Teachers studying for a higher degree have two major obstacles to overcome. The first is financial. Higher degrees do not come cheap and most teachers will not qualify for the usual grants and bursaries open to those taking first degrees. My three-year MA course today would cost Pounds 1,645. I was fortunate enough to have financial support offered by my headteacher and governors, but such support is dependent on those who hold the purse strings.
Time is the second problem. The workload of teachers has steadily increased in recent years. My own answer to this has been "learner know thyself".
Studying for a higher degree while teaching full time is not for the poorly motivated, and requires tenacity, self-organisation and stamina. What might seem a good idea during the summer holidays will need to be followed through for at least three years.
I completed my own first degree with the Open University; as this was a flexible arrangement which suited me, I decided to keep with the OU for my Masters.
But some students need the stimulus of close contact with others, and for teachers who prefer studying in this way there can be difficulties in the conflicting demands of attendance at university and the increasing number of school evening activities.
There is a lot to be learnt from the experience beyond the academic knowledge acquired. As a student I have become more sensitive to the influence of the tutor. Most of my tutors were helpful and encouraging, but I felt that one was sarcastic and unfair. I attempted to overcome this by communicating with the tutor directly and, when this failed, by complaining to the university management. Neither course had any effect, and it seemed more a matter of determination and the support of my husband, family and friends that enabled me to win through.
As an adult, experienced in facing challenges, I still felt sufficiently demotivated by my experience with this tutor seriously to consider dropping out at one point. When I read now reports of pupils truanting because they believe the teacher had ridiculed them I know how they feel.

--

THINGS TO DO:
**1)** According to the page excerpt, how much would the writer's three-year MA course cost today?
**2)** Check each statement against the page excerpt. Reply yes if it agrees and no if it does not, and quote the words that decide it.
(a) Most teachers will qualify for the grants and bursaries usually available for first degrees.
(b) The writer took a first degree with the Open University.
(c) Complaining to the university management solved the problem with the tutor.

--

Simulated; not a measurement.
{"formula": "CaCdSi2O6", "space_group": "P-1", "property": "relaxed structure and formation energy", "method": {"name": "r²SCAN", "program": "dft", "known_error": "On oxides and halides in our tests, it missed measured formation enthalpies by 0.07 eV per atom and volumes by 1% on average. Its competing phases and elements may have used any of our builds. Put on one zero, their energies agreed within 0.13 meV per atom in nine of ten, but about one magnetic run in fifty ended in another state."}, "notes": ["A learned potential took the relaxation's first steps, and DFT finished it. No distortion of lower symmetry was looked for, except any that an order of spins or orbitals brings, so the crystal may be unstable against one.", "The hull is built from a list of measured and predicted phases of these elements, in the same method. Most of those were relaxed by a learned potential and then loosely by DFT, which in a few left the potential's cell as it was.", "A label such as Ca1 counts that element's sites, in the structure's order.", "The formation energy is relative to fcc Ca, hcp Cd, diamond Si and O₂ molecules.", "Our list of phases has no other structure of this formula, so none was compared.", "The gap in r²SCAN is typically 20 to 30% too narrow, by our tests."], "values": {"formation_energy_eV_per_atom": -2.823, "energy_above_hull_meV_per_atom": 0, "cohesive_energy_eV_per_atom": 5.78, "band_gap_eV": 4.2, "gap_is_direct": false, "least_direct_gap_eV": 4.32, "density_g_per_cm3": 3.9, "volume_Å3_per_atom": 12.96, "magnetic_order": "none", "dimensions_of_bonding": 3, "is_polar": false, "nearest_neighbours_Å": {"Si–O": 1.59, "Cd–O": 2.17, "Ca–O": 2.3}, "neighbours": {"Ca1": "8 O (6 at 2.37 to 2.42 and 2 at 2.88 Å)", "Ca2": "6 O at 2.30 to 2.48 Å [CaO₆ octahedron, angles 64 to 111°; 1 more O at 3.12 Å]", "Cd1": "6 O (4 at 2.31 and 2 at 2.32 Å) [CdO₆ octahedron, angles 81 to 99°]", "Cd2": "6 O at 2.17 to 2.59 Å [CdO₆ octahedron, uneven bonds, angles 65 to 107°]", "Si1, Si2 and Si3": "4 O at 1.59 to 1.67 Å [SiO₄ tetrahedron, angles 103 to 122°]", "O1": "2 Si at 1.63 Å (153° apart) and 1 Ca at 2.88 Å", "O2": "2 Si at 1.65 and 1.67 Å (140° apart) and 1 Ca at 2.39 Å", "O3 and O4": "1 Si at 1.61 to 1.62 Å, 2 Ca at 2.30 to 2.48 Å and 1 Cd at 2.31 to 2.42 Å", "O5 and O6": "1 Si at 1.59 to 1.60 Å, 1 Cd at 2.17 to 2.23 Å and 1 Ca at 2.30 to 2.37 Å", "O7 and O8": "1 Si at 1.61 to 1.62 Å, 2 Cd at 2.26 to 2.59 Å and 1 Ca at 2.42 to 2.44 Å", "O9": "2 Si at 1.65 and 1.66 Å (141° apart) and 1 Cd at 2.42 Å"}, "shortest_distances_of_other_pairs_Å": {"Cd–Si": 3.03, "Ca–Si": 3.09, "Si–Si": 3.12, "Ca–Cd": 3.48, "Cd–Cd": 3.56, "Ca–Ca": 3.58}, "lowest_mixture_of_other_formulas": [{"formula": "CaSiO3", "space_group": "P-1", "share_of_atoms": 0.5, "formation_energy_eV_per_atom": -3.277, "structure_is_from": "the Materials Project"}, {"formula": "CdSiO3", "space_group": "P2_1/c", "share_of_atoms": 0.5, "formation_energy_eV_per_atom": -2.365, "structure_is_from": "the Materials Project"}], "energy_above_that_mixture_meV_per_atom": -2}, "structure": {"cell": {"a": 7.306, "b": 7.881, "c": 7.858, "alpha": 79.7, "beta": 76.03, "gamma": 62.62}, "sites": [["Ca", "1a", 0, 0, 0], ["Ca", "2i", 0.0578, 0.2599, 0.2976], ["Cd", "1d", 0.5, 0, 0], ["Cd", "2i", 0.45, 0.7489, 0.6933], ["Si", "2i", 0.1811, 0.2371, 0.6836], ["Si", "2i", 0.2512, 0.7661, 0.3171], ["Si", "2i", 0.3011, 0.4569, 0.8971], ["O", "2i", 0.0647, 0.7161, 0.2955], ["O", "2i", 0.1719, 0.4145, 0.7742], ["O", "2i", 0.1824, 0.6859, 0.9036], ["O", "2i", 0.2267, 0.9605, 0.1936], ["O", "2i", 0.2328, 0.7784, 0.5213], ["O", "2i", 0.2736, 0.2409, 0.4777], ["O", "2i", 0.2907, 0.0404, 0.8022], ["O", "2i", 0.3257, 0.3141, 0.073], ["O", "2i", 0.4678, 0.5862, 0.2317]], "relaxed_in": "r²SCAN", "before_relaxation": {"source": "a guess, made by putting other elements into another crystal's structure, and relaxing or resizing it with learned potentials", "space_group": "P-1", "cell": {"a": 7.311, "b": 7.878, "c": 7.88, "alpha": 79.46, "beta": 75.83, "gamma": 62.72}, "sites": [["Ca", "1a", 0, 0, 0], ["Ca", "2i", 0.0588, 0.2594, 0.2961], ["Cd", "1d", 0.5, 0, 0], ["Cd", "2i", 0.4486, 0.7507, 0.6904], ["Si", "2i", 0.1822, 0.2366, 0.6835], ["Si", "2i", 0.25, 0.7656, 0.316], ["Si", "2i", 0.3023, 0.4569, 0.8958], ["O", "2i", 0.0641, 0.716, 0.2926], ["O", "2i", 0.1751, 0.4141, 0.7718], ["O", "2i", 0.1844, 0.6859, 0.902], ["O", "2i", 0.2268, 0.9603, 0.1923], ["O", "2i", 0.231, 0.7781, 0.5198], ["O", "2i", 0.2738, 0.2382, 0.4775], ["O", "2i", 0.2911, 0.04, 0.8024], ["O", "2i", 0.3246, 0.3143, 0.0717], ["O", "2i", 0.4662, 0.5852, 0.2316]]}}, "notes_on_the_results": {"notes": ["Through its 8 O, Ca1 shares edges with 2 Ca, 4 Cd and 4 Si, and corners with 2 Si. Through its 6 O, Ca2 shares edges with 1 Ca, 3 Cd and 1 Si, and corners with 5 Si. Through its 6 O, Cd1 shares edges with 4 Ca and 2 Cd, and corners with 6 Si. Through its 6 O, Cd2 shares edges with 3 Ca, 1 Cd and 1 Si, and corners with 5 Si. Through their 4 O, Si1 and Si2 each share an edge with 1 Ca, and corners with 2 Ca, 3 Cd and 2 Si (Si–O–Si 140 to 153°). Through its 4 O, Si3 shares edges with 1 Ca and 1 Cd, and corners with 2 Ca, 2 Cd and 2 Si (Si–O–Si 140 to 141°).", "The relaxed crystal is itself among the listed phases, one built by analogy with a form of CaMnSi₂O₆.", "No moments survive from a start with parallel spins.", "The band gap is indirect, from the zone-boundary point k = (0.5, 0, 0) to Γ. The least direct gap lies at Γ. Here k is in the reciprocal axes of the conventional cell."]}, "run_times": {"relaxation_and_ground_state": ["The learned potential PET-MAD, first guess at the structure, which DFT may not use (30 atoms): 11 s on 4 vCPUs (AMD EPYC).", "r²SCAN single point, 2 runs (30 atoms): 8 s (36 k-points, spin-polarised) and 27 s (120 k-points) on 16 vCPUs.", "r²SCAN relaxation (30 atoms, 36 k-points, 5 steps): 7 s on 16 vCPUs (AMD EPYC).", "r²SCAN single point with band energies, 2 runs (30 atoms, 36 k-points): 20 s (bands at 21 k-points) and 27 s (bands at 117 k-points) on 16 vCPUs.", "Together these used 24 vCPU-minutes."]}}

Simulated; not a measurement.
{"series": "The 180° wall on (010), with the tetragonal pattern kept and the polar layers in register, moving so that each oxygen stays within its own tetrahedron of cations, with a vacancy of O, neutral, at (0.25, 0.75, 0.25) of the non-polar parent's cell, in a supercell of 216 sites", "what_changes": "the crystal", "about": "These values are gathered from the members' own records, and the series may have further members that aren't given here. A pair of members is compared in the methods that have both. The methods disagree on it if two put it in opposite orders, each by more than any stated margin, and it's otherwise too close to tell if one is within that margin. Signs are counted likewise. A percentage is null where the mean size is within the margin. Agreement between methods doesn't show that they're right.", "quantities": [{"quantity": "the defect's binding energy to the wall, in eV", "methods_and_checks": ["Plane-wave PAW DFT at 0 K in the DFT code. The structures are r²SCAN+rVV10's, and the other methods are single points on those, scaled to their own lattices. No measured binding energy was found. In cells of about twice the area, those of 20 defects in wurtzites changed by 8% on average, three in PbTiO₃ by 26% and seven in HfO₂ by 25%."], "members": [{"member": "HfO₂", "r²SCAN+rVV10": 0.07, "r²SCAN": 0.07, "PBEsol": 0.062, "LDA": 0.056, "HSE06": 0.074}, {"member": "Hf₀.₅Zr₀.₅O₂ (ordered, in planes that alternate along c)", "r²SCAN+rVV10": 0.074, "r²SCAN": 0.072, "PBEsol": 0.057, "LDA": 0.053, "HSE06": 0.079}], "agreement": {"margin": 0.02, "all methods": {"on_each_member's_sign": {"agree": 2, "disagree": 0}, "on_each_pair's_order": {"agree": 0, "disagree": 0, "too_close_to_tell": 1}}, "r²SCAN against r²SCAN+rVV10": {"on_each_member's_sign": {"agree": 2, "disagree": 0}, "on_each_pair's_order": {"agree": 0, "disagree": 0, "too_close_to_tell": 1}, "mean_difference": -0.001, "mean_absolute_difference_as_percent_of_the_mean_size": 1.4, "mean_absolute_difference_in_changes_between_members_as_percent_of_their_mean_size": null}, "PBEsol against r²SCAN+rVV10": {"on_each_member's_sign": {"agree": 2, "disagree": 0}, "on_each_pair's_order": {"agree": 0, "disagree": 0, "too_close_to_tell": 1}, "mean_difference": -0.0125, "mean_absolute_difference_as_percent_of_the_mean_size": 17.4, "mean_absolute_difference_in_changes_between_members_as_percent_of_their_mean_size": null}, "LDA against r²SCAN+rVV10": {"on_each_member's_sign": {"agree": 2, "disagree": 0}, "on_each_pair's_order": {"agree": 0, "disagree": 0, "too_close_to_tell": 1}, "mean_difference": -0.0175, "mean_absolute_difference_as_percent_of_the_mean_size": 24.3, "mean_absolute_difference_in_changes_between_members_as_percent_of_their_mean_size": null}, "HSE06 against r²SCAN+rVV10": {"on_each_member's_sign": {"agree": 2, "disagree": 0}, "on_each_pair's_order": {"agree": 0, "disagree": 0, "too_close_to_tell": 1}, "mean_difference": 0.0045, "mean_absolute_difference_as_percent_of_the_mean_size": 6.2, "mean_absolute_difference_in_changes_between_members_as_percent_of_their_mean_size": null}}}, {"quantity": "the barrier of the step through the defect, as the mean of its two directions, less the clean wall's, in eV", "methods_and_checks": ["Plane-wave PAW DFT at 0 K in the DFT code. The structures are r²SCAN+rVV10's, and the other methods are single points on those, scaled to their own lattices. These barriers are for a periodic cell, and none has been checked against a measurement. In AlN eight defects' effects on one changed by 100% of their mean size, on average, in a cell of twice the area."], "members": [{"member": "HfO₂", "r²SCAN+rVV10": -0.147, "r²SCAN": -0.151, "PBEsol": -0.106, "LDA": -0.091, "HSE06": -0.131}, {"member": "Hf₀.₅Zr₀.₅O₂ (ordered, in planes that alternate along c)", "r²SCAN+rVV10": -0.1, "r²SCAN": -0.111, "PBEsol": -0.078, "LDA": -0.046, "HSE06": -0.105}], "agreement": {"margin": 0.02, "all methods": {"on_each_member's_sign": {"agree": 2, "disagree": 0}, "on_each_pair's_order": {"agree": 1, "disagree": 0}}, "r²SCAN against r²SCAN+rVV10": {"on_each_member's_sign": {"agree": 2, "disagree": 0}, "on_each_pair's_order": {"agree": 1, "disagree": 0}, "mean_difference": -0.0075, "mean_absolute_difference_as_percent_of_the_mean_size": 6.1, "mean_absolute_difference_in_changes_between_members_as_percent_of_their_mean_size": 14.9}, "PBEsol against r²SCAN+rVV10": {"on_each_member's_sign": {"agree": 2, "disagree": 0}, "on_each_pair's_order": {"agree": 1, "disagree": 0}, "mean_difference": 0.0315, "mean_absolute_difference_as_percent_of_the_mean_size": 25.5, "mean_absolute_difference_in_changes_between_members_as_percent_of_their_mean_size": 40.4}, "LDA against r²SCAN+rVV10": {"on_each_member's_sign": {"agree": 2, "disagree": 0}, "on_each_pair's_order": {"agree": 1, "disagree": 0}, "mean_difference": 0.055, "mean_absolute_difference_as_percent_of_the_mean_size": 44.5, "mean_absolute_difference_in_changes_between_members_as_percent_of_their_mean_size": 4.3}, "HSE06 against r²SCAN+rVV10": {"on_each_member's_sign": {"agree": 2, "disagree": 0}, "on_each_pair's_order": {"agree": 1, "disagree": 0}, "mean_difference": 0.0055, "mean_absolute_difference_as_percent_of_the_mean_size": 8.5, "mean_absolute_difference_in_changes_between_members_as_percent_of_their_mean_size": 44.7}}}, {"quantity": "the highest climb to pass the defect, in the harder direction, less the clean wall's barrier, in eV", "methods_and_checks": ["Plane-wave PAW DFT at 0 K in the DFT code. The structures are r²SCAN+rVV10's, and the other methods are single points on those, scaled to their own lattices. These barriers are for a periodic cell, and none has been checked against a measurement. In AlN eight defects' effects on one changed by 100% of their mean size, on average, in a cell of twice the area."], "members": [{"member": "HfO₂", "r²SCAN+rVV10": 0.071, "r²SCAN": 0.07, "PBEsol": 0.063, "LDA": 0.056, "HSE06": 0.075}, {"member": "Hf₀.₅Zr₀.₅O₂ (ordered, in planes that alternate along c)", "r²SCAN+rVV10": 0.102, "r²SCAN": 0.098, "PBEsol": 0.069, "LDA": 0.06, "HSE06": 0.085}], "agreement": {"margin": 0.02, "all methods": {"on_each_member's_sign": {"agree": 2, "disagree": 0}, "on_each_pair's_order": {"agree": 0, "disagree": 0, "too_close_to_tell": 1}}, "r²SCAN against r²SCAN+rVV10": {"on_each_member's_sign": {"agree": 2, "disagree": 0}, "on_each_pair's_order": {"agree": 1, "disagree": 0}, "mean_difference": -0.0025, "mean_absolute_difference_as_percent_of_the_mean_size": 2.9, "mean_absolute_difference_in_changes_between_members_as_percent_of_their_mean_size": 9.7}, "PBEsol against r²SCAN+rVV10": {"on_each_member's_sign": {"agree": 2, "disagree": 0}, "on_each_pair's_order": {"agree": 0, "disagree": 0, "too_close_to_tell": 1}, "mean_difference": -0.0205, "mean_absolute_difference_as_percent_of_the_mean_size": 23.7, "mean_absolute_difference_in_changes_between_members_as_percent_of_their_mean_size": 80.6}, "LDA against r²SCAN+rVV10": {"on_each_member's_sign": {"agree": 2, "disagree": 0}, "on_each_pair's_order": {"agree": 0, "disagree": 0, "too_close_to_tell": 1}, "mean_difference": -0.0285, "mean_absolute_difference_as_percent_of_the_mean_size": 32.9, "mean_absolute_difference_in_changes_between_members_as_percent_of_their_mean_size": 87.1}, "HSE06 against r²SCAN+rVV10": {"on_each_member's_sign": {"agree": 2, "disagree": 0}, "on_each_pair's_order": {"agree": 0, "disagree": 0, "too_close_to_tell": 1}, "mean_difference": -0.0065, "mean_absolute_difference_as_percent_of_the_mean_size": 12.1, "mean_absolute_difference_in_changes_between_members_as_percent_of_their_mean_size": 67.7}}}]}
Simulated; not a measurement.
{"formula": "MgPd4Zn2Ga", "space_group": "P4/mmm", "property": "relaxed structure and formation energy", "method": {"name": "r²SCAN", "program": "dft", "known_error": "On alloys and other crystals with few anions or none in our tests, it missed measured formation enthalpies by 0.05 eV per atom and volumes by 1.5% on average. Its competing phases and elements may have used any of our builds. Put on one zero, their energies agreed within 0.13 meV per atom in nine of ten, but about one magnetic run in fifty ended in another state."}, "notes": ["The hull is built from a list of measured and predicted phases of these elements, in the same method. Most of those were relaxed by a learned potential and then loosely by DFT, which in a few left the potential's cell as it was.", "In our tests the cohesive energies of 22 transition metals missed by 0.4 eV per atom on average, and a compound carries its elements' errors in proportion.", "The states at the Fermi level are averaged over about 0.1 eV.", "A label such as Zn1 counts that element's sites, in the structure's order.", "Our list of phases has no other structure of this formula, so none was compared."], "values": {"formation_energy_eV_per_atom": -0.643, "energy_above_hull_meV_per_atom": 10, "cohesive_energy_eV_per_atom": 3.63, "band_gap_eV": 0.0, "states_at_fermi_level_per_eV_per_atom": 0.28, "unenhanced_sommerfeld_coefficient_mJ_per_K2_per_mol_of_atoms": 0.66, "density_g_per_cm3": 9.35, "volume_Å3_per_atom": 14.44, "magnetic_order": "none", "dimensions_of_bonding": 3, "is_polar": false, "nearest_neighbours_Å": {"Pd–Ga": 2.63, "Pd–Zn": 2.63, "Mg–Pd": 2.72}, "neighbours": {"Mg": "8 Pd at 2.72 Å and 4 Zn at 2.90 Å [cuboctahedron]", "Pd": "4 Zn (2 at 2.63 and 2 at 2.72 Å), 2 Ga at 2.63 Å, 2 Mg at 2.72 Å and 4 Pd at 2.90 Å", "Zn1": "8 Pd at 2.63 Å and 4 Ga at 2.90 Å [cuboctahedron]", "Zn2": "8 Pd at 2.72 Å and 4 Mg at 2.90 Å [cuboctahedron]", "Ga": "8 Pd at 2.63 Å and 4 Zn at 2.90 Å [cuboctahedron]"}, "lowest_mixture_of_other_formulas": [{"formula": "PdZn", "space_group": "P4/mmm", "share_of_atoms": 0.5, "formation_energy_eV_per_atom": -0.596, "structure_is_from": "the Materials Project"}, {"formula": "MgPd2Ga", "space_group": "Fm-3m", "share_of_atoms": 0.5, "formation_energy_eV_per_atom": -0.71, "structure_is_from": "the Materials Project"}], "energy_above_that_mixture_meV_per_atom": 10}, "structure": {"cell": {"a": 4.105, "c": 6.857}, "sites": [["Mg", "1a", 0, 0, 0], ["Pd", "4i", 0, 0.5, 0.2602], ["Zn", "1b", 0, 0, 0.5], ["Zn", "1c", 0.5, 0.5, 0], ["Ga", "1d", 0.5, 0.5, 0.5]], "relaxed_in": "r²SCAN", "before_relaxation": {"source": "a calculated one from the Open Quantum Materials Database", "space_group": "P4/mmm", "cell": {"a": 4.382, "c": 6.223}, "sites": [["Mg", "1a", 0, 0, 0], ["Pd", "4i", 0, 0.5, 0.2578], ["Zn", "1b", 0, 0, 0.5], ["Zn", "1c", 0.5, 0.5, 0], ["Ga", "1d", 0.5, 0.5, 0.5]]}}, "notes_on_the_results": {"notes": ["DFT reaches this structure both by itself and after a learned potential has taken the relaxation's first steps. No distortion of lower symmetry was looked for, except any that an order of spins or orbitals brings, so the crystal may be unstable against one.", "The formation energy is relative to hcp Mg, fcc Pd (ferromagnetic in r²SCAN, unlike the real metal; the moments lower that metal by about 10 meV per Pd atom), hcp Zn and α-Ga.", "No lower state came from starting with parallel spins."]}, "run_times": {"relaxation_and_ground_state": ["The learned potential PET-MAD, first guess at the structure, which DFT may not use (8 atoms): 12 s on 4 vCPUs (AMD EPYC).", "r²SCAN single point, 6 runs (8 atoms): from 7 s (294 k-points, light settings) to 19 s (720 k-points) on 4 vCPUs (AMD EPYC), summing to 74 s.", "r²SCAN relaxation, 4 runs (8 atoms): from 10 s (108 k-points, 4 steps) to 27 s (360 k-points, 9 steps) on 4 vCPUs (AMD EPYC), summing to 80 s.", "r²SCAN single point with band energies (8 atoms, 384 k-points, bands at 175 k-points): 19 s on 4 vCPUs (AMD EPYC).", "Together these used 12 vCPU-minutes."]}}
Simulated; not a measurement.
{"formula": "Na5Al3F14", "space_group": "P4/mnc", "property": "surface energy and band edges", "of": {"face": "(1 0 1)", "terminations": ["F, with F at 0.21 Å, F at 0.69 Å, Na at 0.97 Å, NaAl at 1.15 Å, Na at 1.32 Å, F at 1.61 Å, F at 2.08 Å, F at 2.30 Å, F at 2.61 Å, F at 3.04 Å and F at 3.61 Å beneath it as cut", "F, with F at 0.43 Å and F at 1.01 Å beneath it as cut"]}, "method": {"name": "r²SCAN on a slab, with HSE06 for the band edges that are marked so", "program": "dft", "known_error": "In our tests on ten faces, ionisation energies were on average 0.4 eV off in HSE06 and 0.8 in r²SCAN, and up to 1.1 and 1.7 too low (MgO), and seven faces' affinities 0.3 and 0.4 eV off on average, and up to 0.9 and 1.2; the surface energy is untested."}, "notes": ["The band edges are the crystal's own, and leave out the face's states in the gap, which either side may hold.", "The cut breaks 16.1 Na–F (2.24 to 2.80 Å) and 4.6 Al–F (1.80 to 1.83 Å) bonds per nm², for the two new faces together.", "The slab's two sides differ, so its energy and stress are their means, and any pair of numbers is in the order of the terminations.", "The slab is bare and stoichiometric. A learned potential (PET-OMat) chose its cut and starting positions, from which r²SCAN relaxed it, with its middle held. A reconstruction may have been missed.", "The remaining notes are on the crystal's structure and ground state.", "The gap of a halide in r²SCAN is typically 25 to 35% too narrow, by our tests."], "caution": "Some of these results are doubtful; see the notes after them.", "values": {"mean_surface_energy_J_per_m2": 0.64, "ionisation_energy_eV": [9.37, 9.4], "electron_affinity_eV": [1.57, 1.59], "ionisation_energy_hse06_eV": [10.51, 10.52], "electron_affinity_hse06_eV": [1.33, 1.34], "filled_surface_states_above_valence_top_eV": 1.75, "empty_surface_states_below_conduction_bottom_eV": 0.15, "mean_tensile_surface_stress_averaged_over_directions_N_per_m": 0.7, "outer_atoms_move_out_from_slab_middle_A": [{"F": -0.42}, {"F": -0.15}]}, "structure": {"cell": {"a": 6.952, "c": 10.375}, "sites": [["Na", "2a", 0, 0, 0], ["Na", "8g", 0.2199, 0.7199, 0.25], ["Al", "2b", 0, 0, 0.5], ["Al", "4c", 0, 0.5, 0], ["F", "4e", 0, 0, 0.3272], ["F", "8h", 0.2522, 0.5735, 0], ["F", "16i", 0.0413, 0.3197, 0.1207]], "relaxed_in": "r²SCAN", "starting_structure": "a measured one from the Crystallography Open Database", "slab": {"atoms": 132, "thickness_A": 17.3, "surface_cell": {"a": 6.95, "b": 12.49, "gamma": 90.0}}}, "ground_state": {"method": "r²SCAN", "program": "dft", "energy_above_hull_meV_per_atom": 0, "magnetic_order": "none"}, "notes_on_the_results": {"notes": ["Relaxing moves F atoms by up to 1.5 Å, so the values are of a face that has rearranged, and may no longer end as it was cut.", "The gap is wider than any in our tests, so the band edges may be off by more than in those."]}, "run_times": {"this_property": ["The learned potential PET-OMat, first guess at the structure, which DFT may not use (44 atoms): 15 s on 4 vCPUs (AMD EPYC).", "The learned potential PET-OMat, screening and relaxations of candidate slabs, 4 runs: from 6.1 min (at most 128 atoms, 1 face) to 20 min (at most 200 atoms, 9 faces) on 16 vCPUs (AMD EPYC), summing to 39 min.", "r²SCAN single point, 11 runs (cell with vacuum): from 15 s (88 atoms, 2 k-points) to 80 s (132 atoms, 6 k-points) on 16 vCPUs (Intel Xeon), summing to 8.2 min.", "r²SCAN single point, 5 runs (44 atoms): from 18 s (3×3×3 k-mesh) to 38 s (9 k-points, cell with vacuum) on 4 vCPUs (Intel Xeon), summing to 2.4 min.", "r²SCAN relaxation in a fixed cell, 8 runs (cell with vacuum): from 31 s (44 atoms, 9 k-points, 5 steps) to 1.9 min (132 atoms, 6 k-points, 6 steps) on 16 vCPUs (Intel Xeon), summing to 9.0 min.", "r²SCAN single point with band energies, 4 runs (cell with vacuum): from 51 s (88 atoms, 9 k-points, bands at 16 k-points) to 2.5 min (132 atoms, 6 k-points, bands at 14 k-points) on 16 vCPUs (Intel Xeon), summing to 6.7 min.", "r²SCAN single point with band energies (44 atoms, 18 k-points, bands at 1 k-point): 19 s on 4 vCPUs (Intel Xeon).", "HSE06 single point with band energies (44 atoms, 18 k-points, bands at 1 k-point): 39 s on 16 vCPUs (Intel Xeon).", "HSE06 single point, 4 runs (cell with vacuum): from 47 s (44 atoms, 4 k-points) to 2.7 min (88 atoms, 4 k-points) on 16 vCPUs (Intel Xeon), summing to 6.6 min.", "Together these used 19 vCPU-hours.", "These runs were for 4 cuts of its faces together."]}}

--

ANSWERS FOR THIS EXERCISE:
**1)** Pounds 1,645.

**2)**
(a) No: "most teachers will not qualify for the usual grants and bursaries open to those taking first degrees".
(b) Yes: "I completed my own first degree with the Open University".
(c) No: "Neither course had any effect".